Task » Within the entries below, the lines from the one with "(heat-capacity-weighted, %) 4.6" through the one with "axis) 14 W m-1 K-1" are to be set down exactly, both ends kept.

Task material »
* MgNi2F6 (space group P-31m), temperature: 300 K: r2SCAN+U lattice thermal conductivity κL in the a direction 12 W m-1 K-1, phonon thermal conductivity along b 12 W m-1 K-1, κ_lat (c axis) 9.6 W m-1 K-1
* BaHo2CuO5 (space group Pnma), temperature: 600 K: r2SCAN κL 2.4 W m-1 K-1, phonon thermal conductivity of the isotopically pure crystal 2.4 W m-1 K-1, κL at 100 nm grain size 2.0 W m-1 K-1, lattice thermal diffusivity 0.82 mm²/s, isochoric heat capacity per unit volume 2.93 MJ/(m³ K), anharmonic linewidth/frequency (heat-capacity-weighted, %) 4.9
* CuF3 (space group R-3c), temperature: 600 K: r2SCAN κL 7.0 W m-1 K-1, phonon thermal conductivity of the isotopically pure crystal 7.0 W m-1 K-1, κL at 100 nm grain size 5.8 W m-1 K-1, lattice thermal diffusivity 2.0 mm²/s, isochoric heat capacity per unit volume 3.54 MJ/(m³ K), anharmonic linewidth/frequency (heat-capacity-weighted, %) 3.2
* CoTiF6 (space group R-3), at 600 K: r2SCAN+U κL 2.3 W m-1 K-1, phonon thermal conductivity of the isotopically pure crystal 2.3 W m-1 K-1, κL at 100 nm grain size 2.1 W m-1 K-1, lattice thermal diffusivity 0.76 mm²/s, isochoric heat capacity per unit volume 3.00 MJ/(m³ K), anharmonic linewidth/frequency (heat-capacity-weighted, %) 7.7
* Ca2CrN3 (space group P-1), at 300 K: r2SCAN κL 5.9 W m-1 K-1, phonon thermal conductivity of the isotopically pure crystal 5.9 W m-1 K-1, κL at 100 nm grain size 4.4 W m-1 K-1, lattice thermal diffusivity 2.6 mm²/s, isochoric heat capacity per unit volume 2.31 MJ/(m³ K), anharmonic linewidth/frequency (heat-capacity-weighted, %) 1.8
* Sr2CaO3 (space group Fddd), temperature: 300 K: r2SCAN κL 6.2 W m-1 K-1, phonon thermal conductivity of the isotopically pure crystal 6.2 W m-1 K-1, κL at 100 nm grain size 3.3 W m-1 K-1, lattice thermal diffusivity 2.7 mm²/s, isochoric heat capacity per unit volume 2.28 MJ/(m³ K), anharmonic linewidth/frequency (heat-capacity-weighted, %) 2.8
* Ca2MoN3 (space group P-1), at 600 K: r2SCAN lattice thermal conductivity κL in the a direction 1.7 W m-1 K-1, phonon thermal conductivity along b 2.2 W m-1 K-1, κ_lat (c axis) 2.0 W m-1 K-1
* MgFeSiO4 (space group Pnma), temperature: 300 K: r2SCAN+U lattice thermal conductivity κL in the a direction 4.5 W m-1 K-1, phonon thermal conductivity along b 7.3 W m-1 K-1, κ_lat (c axis) 7.9 W m-1 K-1
* BaBiAsO6 (space group P312), temperature: 600 K: r2SCAN κL 2.4 W m-1 K-1, phonon thermal conductivity of the isotopically pure crystal 2.4 W m-1 K-1, κL at 100 nm grain size 2.0 W m-1 K-1, lattice thermal diffusivity 0.97 mm²/s, isochoric heat capacity per unit volume 2.47 MJ/(m³ K), anharmonic linewidth/frequency (heat-capacity-weighted, %) 3.2
* Ba7Sn(BO3)6 (space group R-3), at 600 K: r2SCAN κL 0.84 W m-1 K-1, phonon thermal conductivity of the isotopically pure crystal 0.84 W m-1 K-1, κL at 100 nm grain size 0.79 W m-1 K-1, lattice thermal diffusivity 0.34 mm²/s, isochoric heat capacity per unit volume 2.43 MJ/(m³ K), anharmonic linewidth/frequency (heat-capacity-weighted, %) 7.1
* CrSnIrO6 (space group P42nm), temperature: 300 K: r2SCAN+U κL 33 W m-1 K-1, phonon thermal conductivity of the isotopically pure crystal 33 W m-1 K-1, κL at 100 nm grain size 14 W m-1 K-1, lattice thermal diffusivity 12 mm²/s, isochoric heat capacity per unit volume 2.73 MJ/(m³ K), anharmonic linewidth/frequency (heat-capacity-weighted, %) 0.62
* ZnMoO4 (space group P2/c), at 600 K: r2SCAN κL 2.2 W m-1 K-1, phonon thermal conductivity of the isotopically pure crystal 2.2 W m-1 K-1, κL at 100 nm grain size 2.0 W m-1 K-1, lattice thermal diffusivity 0.62 mm²/s, isochoric heat capacity per unit volume 3.49 MJ/(m³ K), anharmonic linewidth/frequency (heat-capacity-weighted, %) 6.9
* VO(AsO4) (space group P21/c), temperature: 600 K: r2SCAN+rVV10 κL 3.5 W m-1 K-1, phonon thermal conductivity of the isotopically pure crystal 3.5 W m-1 K-1, κL at 100 nm grain size 3.0 W m-1 K-1, lattice thermal diffusivity 1.1 mm²/s, isochoric heat capacity per unit volume 3.14 MJ/(m³ K), anharmonic linewidth/frequency (heat-capacity-weighted, %) 3.7
* YBiO4 (space group P21/c), at 600 K: r2SCAN lattice thermal conductivity κL in the a direction 1.3 W m-1 K-1, phonon thermal conductivity along b 1.6 W m-1 K-1, κ_lat (c axis) 1.9 W m-1 K-1
* Cs3As2Cl9 (space group P-3m1), temperature: 300 K: r2SCAN+rVV10 κL 0.52 W m-1 K-1, phonon thermal conductivity of the isotopically pure crystal 0.52 W m-1 K-1, κL at 100 nm grain size 0.47 W m-1 K-1, lattice thermal diffusivity 0.38 mm²/s, isochoric heat capacity per unit volume 1.35 MJ/(m³ K), anharmonic linewidth/frequency (heat-capacity-weighted, %) 6.6
* α-SrSiO3 (space group C2/c), temperature: 300 K: r2SCAN κL 3.0 W m-1 K-1, phonon thermal conductivity of the isotopically pure crystal 3.0 W m-1 K-1, κL at 100 nm grain size 2.2 W m-1 K-1, lattice thermal diffusivity 1.5 mm²/s, isochoric heat capacity per unit volume 1.95 MJ/(m³ K), anharmonic linewidth/frequency (heat-capacity-weighted, %) 2.2
* Pr3WO6Cl3 (space group P63/m), temperature: 600 K: r2SCAN κL 1.8 W m-1 K-1, phonon thermal conductivity of the isotopically pure crystal 1.8 W m-1 K-1, κL at 100 nm grain size 1.6 W m-1 K-1, lattice thermal diffusivity 0.73 mm²/s, isochoric heat capacity per unit volume 2.48 MJ/(m³ K), anharmonic linewidth/frequency (heat-capacity-weighted, %) 4.5
* CaYbH2Cl2 (space group P4mm), temperature: 300 K: r2SCAN lattice thermal conductivity κL in the a direction 3.7 W m-1 K-1, phonon thermal conductivity along b 3.7 W m-1 K-1, κ_lat (c axis) 1.2 W m-1 K-1
* YBiV2O8 (space group I-4m2), temperature: 600 K: r2SCAN κL 1.9 W m-1 K-1, phonon thermal conductivity of the isotopically pure crystal 1.9 W m-1 K-1, κL at 100 nm grain size 1.7 W m-1 K-1, lattice thermal diffusivity 0.71 mm²/s, isochoric heat capacity per unit volume 2.74 MJ/(m³ K), anharmonic linewidth/frequency (heat-capacity-weighted, %) 7.1
* BaCa2SbP (space group P4mm), temperature: 600 K: r2SCAN+rVV10 lattice thermal conductivity κL in the a direction 1.5 W m-1 K-1, phonon thermal conductivity along b 1.5 W m-1 K-1, κ_lat (c axis) 0.79 W m-1 K-1
* PdPtF6 (space group P21/c), temperature: 300 K: r2SCAN κL 7.6 W m-1 K-1, phonon thermal conductivity of the isotopically pure crystal 7.6 W m-1 K-1, κL at 100 nm grain size 5.5 W m-1 K-1, lattice thermal diffusivity 3.0 mm²/s, isochoric heat capacity per unit volume 2.53 MJ/(m³ K), anharmonic linewidth/frequency (heat-capacity-weighted, %) 3.5
* Sm2O2Te (space group I4/mmm), at 600 K: r2SCAN lattice thermal conductivity κL in the a direction 3.8 W m-1 K-1, phonon thermal conductivity along b 3.8 W m-1 K-1, κ_lat (c axis) 1.2 W m-1 K-1
* fluorite-type CoSi2 (space group Fm-3m), at 600 K: r2SCAN (remark: metallic, and in good metals electrons carry most of the heat; by r2SCAN, their part is 81 W/(m K) at 300 K; the lattice part leaves out scattering by electrons, so may be too high) κL 11 W m-1 K-1, phonon thermal conductivity of the isotopically pure crystal 11 W m-1 K-1, κL at 100 nm grain size 8.9 W m-1 K-1, lattice thermal diffusivity 3.5 mm²/s, isochoric heat capacity per unit volume 3.17 MJ/(m³ K), anharmonic linewidth/frequency (heat-capacity-weighted, %) 1.8
* NaMgH3 (space group Pnma), at 300 K: r2SCAN lattice thermal conductivity κL in the a direction 6.2 W m-1 K-1, phonon thermal conductivity along b 6.2 W m-1 K-1, κ_lat (c axis) 5.6 W m-1 K-1
* Ca2MnWN4 (space group Pmn21), temperature: 600 K: r2SCAN lattice thermal conductivity κL in the a direction 4.9 W m-1 K-1, phonon thermal conductivity along b 3.3 W m-1 K-1, κ_lat (c axis) 5.1 W m-1 K-1
* ordered Hf0.5Zr0.5Se0.5S2.5 (space group Pm), temperature: 600 K: r2SCAN+rVV10 lattice thermal conductivity κL in the a direction 4.1 W m-1 K-1, phonon thermal conductivity along b 7.7 W m-1 K-1, κ_lat (c axis) 0.79 W m-1 K-1
* monazite PrPO4, temperature: 300 K: r2SCAN κL 3.8 W m-1 K-1, phonon thermal conductivity of the isotopically pure crystal 3.8 W m-1 K-1, κL at 100 nm grain size 2.8 W m-1 K-1, lattice thermal diffusivity 1.7 mm²/s, isochoric heat capacity per unit volume 2.23 MJ/(m³ K), anharmonic linewidth/frequency (heat-capacity-weighted, %) 1.7 [experimental value: thermal conductivity 3.4 W/(m K) (polycrystal, 323 K)]
* MnPdTiSe4 (space group Cm), at 300 K: r2SCAN (remark: metallic, and in good metals electrons carry most of the heat; the lattice part leaves out scattering by electrons, so may be too high) κL 1.1 W m-1 K-1, phonon thermal conductivity of the isotopically pure crystal 1.1 W m-1 K-1, κL at 100 nm grain size 0.92 W m-1 K-1, lattice thermal diffusivity 0.54 mm²/s, isochoric heat capacity per unit volume 1.96 MJ/(m³ K), anharmonic linewidth/frequency (heat-capacity-weighted, %) 4.6
* Ca2LuNbO6 (space group P21/c), at 300 K: r2SCAN lattice thermal conductivity κL in the a direction 3.0 W m-1 K-1, phonon thermal conductivity along b 3.0 W m-1 K-1, κ_lat (c axis) 3.1 W m-1 K-1
* Mg2GaSbO6 (space group R3), temperature: 300 K: r2SCAN lattice thermal conductivity κL in the a direction 12 W m-1 K-1, phonon thermal conductivity along b 12 W m-1 K-1, κ_lat (c axis) 14 W m-1 K-1
* MgZrO3 (space group R-3), at 300 K: r2SCAN κL 8.8 W m-1 K-1, phonon thermal conductivity of the isotopically pure crystal 8.9 W m-1 K-1, κL at 100 nm grain size 5.2 W m-1 K-1, lattice thermal diffusivity 3.2 mm²/s, isochoric heat capacity per unit volume 2.73 MJ/(m³ K), anharmonic linewidth/frequency (heat-capacity-weighted, %) 1.9
* Dy2HfS5 (space group Pnma), temperature: 300 K: r2SCAN lattice thermal conductivity κL in the a direction 2.6 W m-1 K-1, phonon thermal conductivity along b 3.5 W m-1 K-1, κ_lat (c axis) 3.4 W m-1 K-1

Exercise result »
* MnPdTiSe4 (space group Cm), at 300 K: r2SCAN (remark: metallic, and in good metals electrons carry most of the heat; the lattice part leaves out scattering by electrons, so may be too high) κL 1.1 W m-1 K-1, phonon thermal conductivity of the isotopically pure crystal 1.1 W m-1 K-1, κL at 100 nm grain size 0.92 W m-1 K-1, lattice thermal diffusivity 0.54 mm²/s, isochoric heat capacity per unit volume 1.96 MJ/(m³ K), anharmonic linewidth/frequency (heat-capacity-weighted, %) 4.6
* Ca2LuNbO6 (space group P21/c), at 300 K: r2SCAN lattice thermal conductivity κL in the a direction 3.0 W m-1 K-1, phonon thermal conductivity along b 3.0 W m-1 K-1, κ_lat (c axis) 3.1 W m-1 K-1
* Mg2GaSbO6 (space group R3), temperature: 300 K: r2SCAN lattice thermal conductivity κL in the a direction 12 W m-1 K-1, phonon thermal conductivity along b 12 W m-1 K-1, κ_lat (c axis) 14 W m-1 K-1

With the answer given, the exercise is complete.